What makes you think this is not how it's actually done in practice
already (except right now we don't have BPF token, so it's
all-or-nothin, userns or not, root or not, which is overall worse than
what we'll get with BPF token + userns)?

Audit, code review, proper development practices. Then discussions and
reviews between team running container manager and team with BPF-based
workload to make decisions whether it's safe to allow BPF access (and
to what degree) and how teams will maintain privacy and safety
obligations.

>
>
> If this series was about passing a “may load kernel modules” token around, I think it would get an extremely chilly reception, even though we have module signatures.  I don’t see anything about BPF that makes BPF tokens more reasonable unless a real security model is developed first.

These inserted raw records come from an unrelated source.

First-principles data

crystal  symmetry  functional  400–700 nm absorption cross section per volume of a sphere in water in the small-particle limit [μm²/μm³]  700–1350 nm absorption cross section per volume of a sphere in water in the small-particle limit [μm²/μm³]
Sr₂YPd₄Ga₃ intermetallic  P4̄m2, no. 115  r2SCAN meta-GGA  28  6.6
erbium aluminum germanide ErAl₂Ge₂  P3̄m1, no. 164  r2SCAN meta-GGA  11  7.6
MnAu3  I4/mmm  r2SCAN meta-GGA  18  4.9
Ta₁₄NbIr intermetallic  Cmmm, no. 65  r2SCAN meta-GGA  15  4.8
Sc₅PdAl₄ intermetallic  P4/mmm, no. 123  r2SCAN meta-GGA  16  4.2
titanium molybdenum silicide Ti₄Mo₂Si₅  Ibam, no. 72  r2SCAN meta-GGA  12  5.1
tetragonal LaC2  I4/mmm  r2SCAN meta-GGA  54  6.3
As1 Ge1 La1 Ru2  I4mm, no. 107  r2SCAN meta-GGA  14  7.3
Sr₂IrCuIn₄ intermetallic  Amm2, no. 38  r2SCAN meta-GGA  19  6.2
YbOs2Si2  I4/mmm  r2SCAN meta-GGA  19  8.8
Mn₂PdPt intermetallic  I4/mmm, no. 139  r2SCAN meta-GGA  9.7  1.7
calcium aluminum silicide Ca₂Al₃Si  R3̄m, no. 166  r2SCAN meta-GGA  15  5.0
Ag₃ZnGa₃ intermetallic  P6₃/m, no. 176  r2SCAN meta-GGA  6.8  1.7
Ba₂AgAu₃Ga₄ intermetallic  P4̄m2, no. 115  r2SCAN meta-GGA  23  5.0
Y₃Pt₂Sn₃ intermetallic  P6̄2m, no. 189  r2SCAN meta-GGA  17  4.9
Sr₂RuIrIn₄ intermetallic  Amm2, no. 38  r2SCAN meta-GGA  21  6.2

If we had dozens of teams developing and loading/unloading their
custom kernel modules all the time, it might not have sounded so
ridiculous?

>
> >> (b) Make a way to pass a pre-approved program into a container.  So a daemon outside loads the program and does some new magic to say "make an fd that can beused to attach this particular program to this particular tracepoint" and pass that into the container.
> >
> > Same as above. Programs are in most cases very tightly coupled to the
> > application
> > itself. I'm not sure if the ask is to redesign/implement all the
> > existing user
> > space infra.
> >
> >> I think (a) is better.  In particular, if you have a workload with many containers, and they all want to monitor the same tracepoint as it relates to their container, you will get much better performance if a single BPF program does the monitoring and sends the data out to each container as needed instead of having one copy of the program per container.
> >>
> >> For what it's worth, BPF tokens seem like they'll have the same performance problem -- without coordination, you can end up with N containers generating N hooks all targeting the same global resource, resulting in overhead that scales linearly with the number of containers.
> >
> > Worst case, sure, but it's not the point. These containers which would
> > receive
> > the tokens are part of your trusted compute base.. so its up to the
> > specific
> > applications and their surrounding infrastructure with regards to what
> > problem
> > they solve where and approved by operators/platform engs to deploy in
> > your cluster.
> > I don't particularly see that there's a performance problem. Andrii
> > specifically
> > mentioned /trusted unprivileged applications/.

Yep, performance is not why this is being done.

> >
> >> And, again, I'm not an XDP expert, but if you have one NIC, and you attach N XDP programs to it, and each one is inspecting packets and sending some to one particular container's AF_XDP socket, you are not going to get good performance.  You want *one* XDP program fanning the packets out to the relevant containers.
> >>
> >> If this is hard right now, perhaps you could add new kernel mechanisms as needed to improve the situation.
> >>
> >> --Andy
> >>